▶ [YOUR TASK]:
According to the forum post below about restoring Terraform RDS data, which module did the poster try that turned out to be primarily used for spinning environments up and down?

▶ [EXCERPT PROVIDED]:
============================================================
Terraform RDS: Restore data after destroy due to modification? - amazon-web-services

I am trying to create an RDS Aurora MySQL cluster in AWS using Terraform. However, I notice that any time I alter the cluster in a way the requires it to be replaced, all data is lost. I have configured to take a final snapshot and would like to restore from that snapshot, or restore the original data through an alternative measure.
Example: Change Cluster -> TF Destroys the original cluster -> TF Replaces with new cluster -> Restore Data from original
I have attempted to use the same snapshot identifier for both aws_rds_cluster.snapshot_identifier and aws_rds_cluster.final_snapshot_identifier, but Terraform bombs because the final snapshot of the destroyed cluster doesn't yet exist.
I've also attempted to use the rds-finalsnapshot module, but it turns out it is primarily used for spinning environments up and down, preserving the data. i.e. Destroying an entire cluster, then recreating it as part of a separate deployment. (Module: https://registry.terraform.io/modules/connect-group/rds-finalsnapshot/aws/latest)
module "snapshot_maintenance" {
source="connect-group/rds-finalsnapshot/aws//modules/rds_snapshot_maintenance"
identifier = local.cluster_identifier
is_cluster = true
database_endpoint = element(aws_rds_cluster_instance.cluster_instance.*.endpoint, 0)
number_of_snapshots_to_retain = 3
}
resource "aws_rds_cluster" "provisioned_cluster" {
cluster_identifier = module.snapshot_maintenance.identifier
engine = "aurora-mysql"
engine_version = "5.7.mysql_aurora.2.10.0"
port = 1234
database_name = "example"
master_username = "example"
master_password = "example"
iam_database_authentication_enabled = true
storage_encrypted = true
backup_retention_period = 2
db_subnet_group_name = "example"
============================================================
▶ [RECORDED DATA]:
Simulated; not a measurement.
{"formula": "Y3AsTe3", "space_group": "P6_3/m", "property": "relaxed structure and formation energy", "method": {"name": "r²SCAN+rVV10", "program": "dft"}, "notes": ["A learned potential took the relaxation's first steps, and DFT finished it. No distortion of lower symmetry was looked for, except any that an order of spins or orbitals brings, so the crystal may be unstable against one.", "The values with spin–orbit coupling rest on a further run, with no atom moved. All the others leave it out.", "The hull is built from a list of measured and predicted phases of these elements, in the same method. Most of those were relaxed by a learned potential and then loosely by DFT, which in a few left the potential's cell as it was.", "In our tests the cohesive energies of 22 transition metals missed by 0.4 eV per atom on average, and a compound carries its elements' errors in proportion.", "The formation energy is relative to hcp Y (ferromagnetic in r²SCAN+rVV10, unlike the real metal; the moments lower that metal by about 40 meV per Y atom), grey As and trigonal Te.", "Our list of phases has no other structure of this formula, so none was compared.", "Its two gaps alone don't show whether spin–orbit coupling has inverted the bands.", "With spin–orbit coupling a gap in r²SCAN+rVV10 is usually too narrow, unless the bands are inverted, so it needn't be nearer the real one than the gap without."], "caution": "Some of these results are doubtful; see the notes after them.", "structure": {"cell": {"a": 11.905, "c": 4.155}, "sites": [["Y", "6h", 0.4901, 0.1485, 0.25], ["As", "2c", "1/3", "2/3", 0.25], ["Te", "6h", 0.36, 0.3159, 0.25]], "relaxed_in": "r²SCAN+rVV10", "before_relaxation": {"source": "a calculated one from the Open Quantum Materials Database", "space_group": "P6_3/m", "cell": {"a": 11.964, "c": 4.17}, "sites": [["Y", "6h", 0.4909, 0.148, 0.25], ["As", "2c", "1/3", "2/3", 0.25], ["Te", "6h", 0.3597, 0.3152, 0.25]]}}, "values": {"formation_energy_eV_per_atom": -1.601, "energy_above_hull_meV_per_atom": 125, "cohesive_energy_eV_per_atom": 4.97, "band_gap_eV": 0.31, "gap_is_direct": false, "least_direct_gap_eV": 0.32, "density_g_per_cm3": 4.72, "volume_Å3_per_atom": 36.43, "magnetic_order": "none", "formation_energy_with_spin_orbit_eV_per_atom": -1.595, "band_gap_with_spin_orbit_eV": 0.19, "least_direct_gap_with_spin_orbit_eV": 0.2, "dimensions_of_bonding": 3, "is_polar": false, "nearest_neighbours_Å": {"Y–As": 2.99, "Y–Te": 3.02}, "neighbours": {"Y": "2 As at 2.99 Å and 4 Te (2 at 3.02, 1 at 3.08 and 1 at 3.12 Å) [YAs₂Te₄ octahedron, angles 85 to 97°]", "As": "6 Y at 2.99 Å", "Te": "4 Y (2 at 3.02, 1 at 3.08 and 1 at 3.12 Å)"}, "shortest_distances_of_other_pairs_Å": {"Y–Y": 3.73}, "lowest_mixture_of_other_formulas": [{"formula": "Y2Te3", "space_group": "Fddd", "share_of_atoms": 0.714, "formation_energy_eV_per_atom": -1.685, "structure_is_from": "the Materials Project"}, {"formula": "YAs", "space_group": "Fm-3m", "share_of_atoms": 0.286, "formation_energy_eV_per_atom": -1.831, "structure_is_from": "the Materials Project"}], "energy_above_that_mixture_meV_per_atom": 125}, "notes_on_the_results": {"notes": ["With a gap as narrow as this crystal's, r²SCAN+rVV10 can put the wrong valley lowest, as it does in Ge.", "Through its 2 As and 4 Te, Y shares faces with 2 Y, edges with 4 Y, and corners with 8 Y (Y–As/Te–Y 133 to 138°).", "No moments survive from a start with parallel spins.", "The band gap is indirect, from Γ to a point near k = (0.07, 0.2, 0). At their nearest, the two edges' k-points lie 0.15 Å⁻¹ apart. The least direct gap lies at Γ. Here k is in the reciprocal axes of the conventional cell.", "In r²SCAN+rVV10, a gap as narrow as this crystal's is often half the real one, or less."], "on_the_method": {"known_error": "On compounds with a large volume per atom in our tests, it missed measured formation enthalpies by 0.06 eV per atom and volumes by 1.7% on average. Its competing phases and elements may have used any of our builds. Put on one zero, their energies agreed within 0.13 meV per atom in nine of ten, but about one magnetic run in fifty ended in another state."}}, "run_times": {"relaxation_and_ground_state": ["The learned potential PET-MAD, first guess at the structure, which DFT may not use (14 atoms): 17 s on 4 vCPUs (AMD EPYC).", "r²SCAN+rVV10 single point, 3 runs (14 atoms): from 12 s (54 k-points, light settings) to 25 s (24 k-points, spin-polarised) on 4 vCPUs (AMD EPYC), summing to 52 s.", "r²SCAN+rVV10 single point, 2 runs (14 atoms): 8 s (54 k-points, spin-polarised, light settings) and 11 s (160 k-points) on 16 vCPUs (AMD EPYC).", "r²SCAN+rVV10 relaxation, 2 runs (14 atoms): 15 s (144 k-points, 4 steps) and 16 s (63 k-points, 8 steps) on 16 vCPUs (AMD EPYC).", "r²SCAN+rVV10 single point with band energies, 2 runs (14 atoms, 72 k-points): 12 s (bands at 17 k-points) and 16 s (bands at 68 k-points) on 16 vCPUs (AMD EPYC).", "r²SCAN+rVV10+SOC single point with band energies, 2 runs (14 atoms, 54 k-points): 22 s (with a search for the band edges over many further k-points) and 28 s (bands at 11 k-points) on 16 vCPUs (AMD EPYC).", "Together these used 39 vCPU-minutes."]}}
============================================================
▶ [RESPONSE TO THIS TASK]:
The rds-finalsnapshot module